Minersoft, a search engine for software packages distributed across computing clouds and grids, is one such attempt in this direction. Minersoft consists of crawlers that collect software-related information from the clouds, indexers that build inverted indices for search, data storage that stores all information and data for search, a query manager that accepts and processes the queries and returns the results to the user, and a job manager that coordinates the work among different components. Users are able to examine, index, and retrieve upon request software and related documents in various forms, including binary, source code, software libraries, and software description documents.
One of the interesting concepts used by the authors is that of a software graph, which is similar to a map of a file system starting from a root. Each of the leaves is a file, and each node in the tree (interior or leaf) contains metadata that helps identify or categorize the node (file).
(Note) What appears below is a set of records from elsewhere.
H 1.156 9.59 17.727
Cl 3.129 1.582 17.779
Cl 5.692 3.323 17.87
C 1.15 4.894 17.894
C 4.635 6.389 17.888
H 8.24 5.132 18.117
Si 3.82 8.058 18.059
C 0.473 10.286 18.216
C 5.217 9.26 18.369
Si 9.081 9.678 18.381
H 4.867 10.294 18.394
Si 10.236 3.653 18.471
H 1.537 5.505 18.711
H 9.621 7.277 18.658
H 5.056 6.075 18.848
H 8.294 1.232 18.905
C 8.659 4.55 18.941
C 9.038 8.015 19.215
H 0.879 10.499 19.21
H 7.928 3.803 19.259
H 1.733 7.562 19.334
H 8.017 7.633 19.294
H 5.686 9.047 19.334
C 8.21 0.247 19.372
Mo 4.312 2.521 19.524
H 7.081 10.693 19.467
C 2.694 8.031 19.552
H 8.833 5.227 19.78
H 1.158 2.024 19.872
O 3.389 3.827 19.929
H 2.489 9.037 19.919
C 0.409 2.796 20.044
H 9.456 8.073 20.224
H 8.624 0.327 20.38
H 3.163 7.47 20.366
H 9.914 2.316 20.518
Cl 3.579 0.803 20.838
H 0.818 3.517 20.756
Cl 6.101 2.723 20.931

A slab (Al36C9Cl4H38MoO62Si3), relaxed in r2SCAN+rVV10 with the first 52 atoms held:
153
Lattice="10.3634 0 0 -0.0736 10.699 0 0 0 30" pbc="T T F"
H 0.559 4.656 6
H 9.607 0.713 6.199
H 5.632 10.403 6.731
O 0.467 5.129 6.829
O 9.748 10.666 6.761
H 9.216 6.821 7.071
O 5.081 10.394 7.52
H 5.85 3.325 7.611
H 1.074 0.032 7.696
O 8.667 6.339 7.703
O 9.895 2.857 7.856
O 7.309 9.059 7.923
O 7.394 1.112 8.008
O 5.21 2.731 8.013
O 2.407 3.369 8.13
Al 9.449 4.684 8.081
Al 1.776 5.05 8.104
O 2.843 6.349 8.106
Al 8.641 10.293 8.097
O 1.708 0.529 8.281
Al 1.059 2.227 8.485
Al 5.694 1.061 8.626
O 7.882 4.029 8.639
O 9.609 8.793 8.656
Al 8.473 2.212 8.85
Al 5.698 9.097 8.78
Al 8.071 7.672 8.858
O 3.776 9.044 9.201
Al 3.864 3.176 9.336
O 0.419 4.942 9.326
O 9.387 0.712 9.424
Al 3.141 7.388 9.432
O 4.031 1.361 9.509
O 6.329 7.542 9.528
Al 2.936 10.63 9.5
O 5.972 10.427 9.972
Al 6.879 4.149 10.114
O 0.801 2.328 10.245
O 5.134 4.168 10.174
Al 10.305 8.272 10.16
O 1.593 7.613 10.329
O 9.011 7.104 10.36
O 7.605 2.534 10.503
O 2.728 4.054 10.619
Al 0.226 0.58 10.739
O 4.096 6.629 10.674
Al 0.954 4.024 10.781
O 1.936 10.629 10.955
O 7.274 5.504 11.122
Al 5.875 6.843 11.183
O 9.971 9.604 11.252
Al 4.009 4.947 11.604
Al 5.88 10.121 11.639
Al 8.891 5.924 11.707
O 10.068 4.551 11.961
Al 8.004 1.817 12.092
Al 1.994 7.289 12.084
O 9.724 1.312 12.202
O 6.372 8.452 12.184
O 4.377 10.535 12.495
O 6.869 0.556 12.581
O 2.472 5.659 12.555
O 5.236 5.969 12.615
O 0.287 7.45 12.688
Al 2.54 10.393 12.7
O 4.501 3.594 12.793
Al 10.087 9.149 12.904
O 2.749 8.53 13.088
O 7.61 3.116 13.183
O 2.284 1.445 13.278
O 8.631 5.933 13.517
O 0.881 10.238 13.54
Al 0.353 1.219 13.721
Al 3.496 2.549 13.768
Al 6.012 3.334 13.808
Al 9.703 4.348 13.837
Al 7.071 8.517 13.859
Al 5.328 0.233 14.034
O 8.819 8.624 13.974
Al 2.26 5.412 14.286
Al 5.15 6.145 14.317
O 0.207 2.877 14.387
O 5.041 1.911 14.491
O 0.559 5.528 14.547
Al 9.965 7.059 14.462
O 2.57 3.725 14.746
H 1.611 3.345 14.79
O 6.511 7.146 14.777
O 6.571 9.977 14.777
O 9.382 0.82 14.934
O 6.04 4.718 14.927
O 3.51 6.552 14.862
O 3.801 10.042 14.9
Al 2.861 8.335 14.974
Al 7.652 5.629 15.105
O 1.013 8.045 15.223
O 8.653 4.164 15.361
Al 7.965 10.676 15.686
Al 9.196 2.499 15.769
H 3.705 10.301 15.83
O 8.861 6.768 15.953
H 1.957 1.166 16.097
O 7.551 1.639 16.235
H 0.898 8.201 16.172
H 8.525 7.603 16.33
H 3.32 2.129 16.695
O 3.076 8.45 16.732
H 1.222 4.948 16.838
H 6.913 1.934 16.894
O 8.258 9.512 16.926
C 2.419 1.592 16.995
H 6.029 7.179 17.114
O 10.07 2.422 17.255
H 4.797 5.91 17.323
H 2.718 0.749 17.623
H 0.689 10.229 17.589
C 1.583 4.514 17.774
C 5.237 6.808 17.767
H 5.556 10.037 17.786
Si 1.167 2.693 17.899
H 2.651 4.723 17.88
Si 3.951 8.145 18.065
H 0.681 8.536 18.12
Cl 5.285 2.77 18.391
C 0.328 9.544 18.358
Si 8.835 9.583 18.467
H 1.059 5.038 18.58
C 4.868 9.705 18.571
Cl 7.94 4.363 18.685
H 5.694 6.518 18.715
H 8.768 1.321 18.843
H 4.175 10.521 18.795
H 8.596 7.163 18.896
C 8.324 0.444 19.321
H 7.233 0.506 19.276
H 2.163 6.871 19.256
H 0.811 9.814 19.299
C 8.287 8.074 19.414
C 2.924 7.603 19.53
H 5.461 9.53 19.473
H 7.207 8.028 19.559
C 1.192 2.265 19.717
H 0.946 1.221 19.91
H 2.426 8.439 20.021
H 2.185 2.459 20.135
Mo 6.5 3.511 20.233
H 0.475 2.884 20.263
H 3.58 7.131 20.268
H 8.618 0.435 20.375
H 8.758 8.062 20.402
O 5.639 4.831 20.727
Cl 5.504 1.787 21.363
Cl 8.234 3.414 21.707

A slab (Al36C9H38O61Si3), relaxed in r2SCAN+rVV10 with the first 52 atoms held:
147
Lattice="10.3634 0 0 -0.0736 10.699 0 0 0 27.5" pbc="T T F"
H 0.559 4.656 6
H 9.607 0.713 6.199
H 5.632 10.403 6.731
O 0.467 5.129 6.829
O 9.748 10.666 6.761
H 9.216 6.821 7.071
O 5.081 10.394 7.52
H 5.85 3.325 7.611
H 1.074 0.032 7.696
O 8.667 6.339 7.703
O 9.895 2.857 7.856
O 7.309 9.059 7.923
O 7.394 1.112 8.008
O 5.21 2.731 8.013
O 2.407 3.369 8.13
Al 9.449 4.684 8.081
Al 1.776 5.05 8.104
O 2.843 6.349 8.106
Al 8.641 10.293 8.097
O 1.708 0.529 8.281
Al 1.059 2.227 8.485
Al 5.694 1.061 8.626
O 7.882 4.029 8.639
O 9.609 8.793 8.656
Al 8.473 2.212 8.85
Al 5.698 9.097 8.78
Al 8.071 7.672 8.858
O 3.776 9.044 9.201
Al 3.864 3.176 9.336
O 0.419 4.942 9.326
O 9.387 0.712 9.424
Al 3.141 7.388 9.432
O 4.031 1.361 9.509
O 6.329 7.542 9.528
Al 2.936 10.63 9.5
O 5.972 10.427 9.972
Al 6.879 4.149 10.114
O 0.801 2.328 10.245
O 5.134 4.168 10.174
Al 10.305 8.272 10.16
O 1.593 7.613 10.329
O 9.011 7.104 10.36
O 7.605 2.534 10.503
O 2.728 4.054 10.619
Al 0.226 0.58 10.739
O 4.096 6.629 10.674
Al 0.954 4.024 10.781
O 1.936 10.629 10.955
O 7.274 5.504 11.122
Al 5.875 6.843 11.183
O 9.971 9.604 11.252
Al 4.009 4.947 11.604
Al 5.877 10.123 11.642
Al 8.892 5.922 11.706
O 10.066 4.547 11.959
Al 8.006 1.814 12.091
Al 1.992 7.288 12.085
O 9.728 1.315 12.203
O 6.366 8.451 12.186
O 4.377 10.533 12.507
O 6.873 0.554 12.58
O 2.47 5.657 12.553
O 5.236 5.967 12.614
O 0.286 7.448 12.685
Al 2.538 10.39 12.702
O 4.498 3.594 12.799
Al 10.086 9.146 12.902
O 2.746 8.531 13.088
O 7.613 3.113 13.183
O 2.291 1.437 13.303
O 8.629 5.93 13.512
O 0.879 10.236 13.538
Al 0.358 1.219 13.725
Al 3.501 2.549 13.783
Al 6.015 3.331 13.807
Al 9.699 4.342 13.838
Al 7.069 8.515 13.861
Al 5.329 0.229 14.046
O 8.817 8.622 13.969
Al 2.258 5.405 14.283
Al 5.148 6.141 14.316
O 0.214 2.879 14.391
O 5.047 1.909 14.497
O 0.556 5.524 14.542
Al 9.964 7.055 14.46
H 1.61 3.344 14.8
O 2.571 3.723 14.765
O 6.505 7.146 14.783
O 6.581 9.979 14.781
O 9.386 0.832 14.933
O 6.042 4.716 14.923
O 3.507 6.545 14.854
O 3.821 10.021 14.922
Al 2.856 8.325 14.972
Al 7.652 5.627 15.098
O 1.007 8.043 15.216
O 8.65 4.16 15.361
Al 7.988 10.664 15.683
Al 9.21 2.504 15.783
O 8.859 6.765 15.944
H 3.765 10.223 15.87
H 0.895 8.199 16.164
H 2.281 1.51 16.321
O 7.567 1.619 16.27
H 8.531 7.604 16.32
O 3.064 8.421 16.729
H 1.196 5.059 16.844
O 8.312 9.483 16.896
H 7.013 1.851 17.016
H 5.911 6.894 17.115
C 2.514 1.861 17.333
H 3.447 2.429 17.283
O 10.072 2.456 17.272
H 4.558 5.77 17.356
H 5.807 9.708 17.6
H 0.654 10.401 17.569
C 5.091 6.622 17.784
H 2.684 0.972 17.944
C 1.38 4.709 17.862
Si 1.075 2.87 18.035
Si 3.966 8.105 18.041
H 0.851 8.717 18.082
H 2.393 4.993 18.158
C 0.377 9.669 18.331
Si 8.888 9.548 18.44
C 5.057 9.586 18.387
H 0.68 5.253 18.504
H 4.472 10.507 18.462
H 5.532 6.298 18.73
H 8.745 7.095 18.742
H 8.743 1.257 18.912
C 8.315 0.349 19.344
H 7.226 0.419 19.313
C 8.404 7.968 19.306
H 5.594 9.466 19.331
H 0.822 9.991 19.275
H 2.114 7.101 19.399
H 7.323 7.882 19.429
C 2.947 7.784 19.577
C 0.94 2.499 19.861
H 2.543 8.707 19.994
H 0.793 1.435 20.05
H 0.098 3.035 20.307
H 3.587 7.333 20.34
H 8.86 7.917 20.299
H 8.612 0.313 20.396
H 1.846 2.811 20.387

A slab (Al36C9H38O61Si3), relaxed in r2SCAN+rVV10 with the first 52 atoms held:
147
Lattice="10.3634 0 0 -0.0736 10.699 0 0 0 27.5" pbc="T T F"
H 0.559 4.656 6
H 9.607 0.713 6.199
H 5.632 10.403 6.731
O 0.467 5.129 6.829
O 9.748 10.666 6.761
H 9.216 6.821 7.071
O 5.081 10.394 7.52
H 5.85 3.325 7.611
H 1.074 0.032 7.696
O 8.667 6.339 7.703
O 9.895 2.857 7.856
O 7.309 9.059 7.923
O 7.394 1.112 8.008
O 5.21 2.731 8.013
O 2.407 3.369 8.13
Al 9.449 4.684 8.081
Al 1.776 5.05 8.104
O 2.843 6.349 8.106
Al 8.641 10.293 8.097
O 1.708 0.529 8.281
Al 1.059 2.227 8.485
Al 5.694 1.061 8.626
O 7.882 4.029 8.639
O 9.609 8.793 8.656
Al 8.473 2.212 8.85
Al 5.698 9.097 8.78
Al 8.071 7.672 8.858
O 3.776 9.044 9.201
Al 3.864 3.176 9.336
O 0.419 4.942 9.326
O 9.387 0.712 9.424
Al 3.141 7.388 9.432
O 4.031 1.361 9.509
O 6.329 7.542 9.528
Al 2.936 10.63 9.5
O 5.972 10.427 9.972
Al 6.879 4.149 10.114
O 0.801 2.328 10.245
O 5.134 4.168 10.174
Al 10.305 8.272 10.16
O 1.593 7.613 10.329
O 9.011 7.104 10.36
O 7.605 2.534 10.503
O 2.728 4.054 10.619
Al 0.226 0.58 10.739
O 4.096 6.629 10.674
Al 0.954 4.024 10.781
O 1.936 10.629 10.955
O 7.274 5.504 11.122
Al 5.875 6.843 11.183
O 9.971 9.604 11.252
Al 4.009 4.947 11.604
Al 5.877 10.12 11.641
Al 8.89 5.926 11.701
O 10.065 4.554 11.953
Al 8.005 1.814 12.092
Al 1.998 7.281 12.084
O 9.726 1.309 12.204
O 6.373 8.455 12.193
O 4.381 10.541 12.505
O 6.869 0.551 12.588
O 2.475 5.65 12.564
O 5.241 5.97 12.614
O 0.291 7.451 12.681
Al 2.545 10.395 12.694
O 4.492 3.6 12.807
Al 10.096 9.15 12.902
O 2.754 8.531 13.079
O 7.601 3.115 13.174
O 2.297 1.44 13.301
O 8.63 5.943 13.505
O 0.89 10.239 13.533
Al 0.373 1.226 13.721
Al 3.503 2.549 13.792
Al 6.012 3.34 13.81
Al 9.708 4.355 13.825
Al 7.08 8.523 13.871
Al 5.363 0.236 14.039
O 8.828 8.626 13.969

The authors conducted two types of experiments to evaluate the performance of Minersoft. One examines system performance, measuring the number of files a system can index and the time needed to index these files. On a grid, the crawling software is written in Python and it can read an average rate of 100,000 files in five-to-30 minutes. The average rates of the indexing software range from 15-to-65 minutes per 100,000 files. The measurements are on the same order but slower on clouds. The other type of measurement concerns query/answer correctness. The authors used multiple types of measurements, including Precision@10, mean reciprocal rank (MRR), and normalized discounted cumulative gain (NDCG). All three measures show that the system performs very well.
The system is very interesting and will be useful to cloud and grid communities. Tools like these can help users locate and identify pieces of software that match their needs.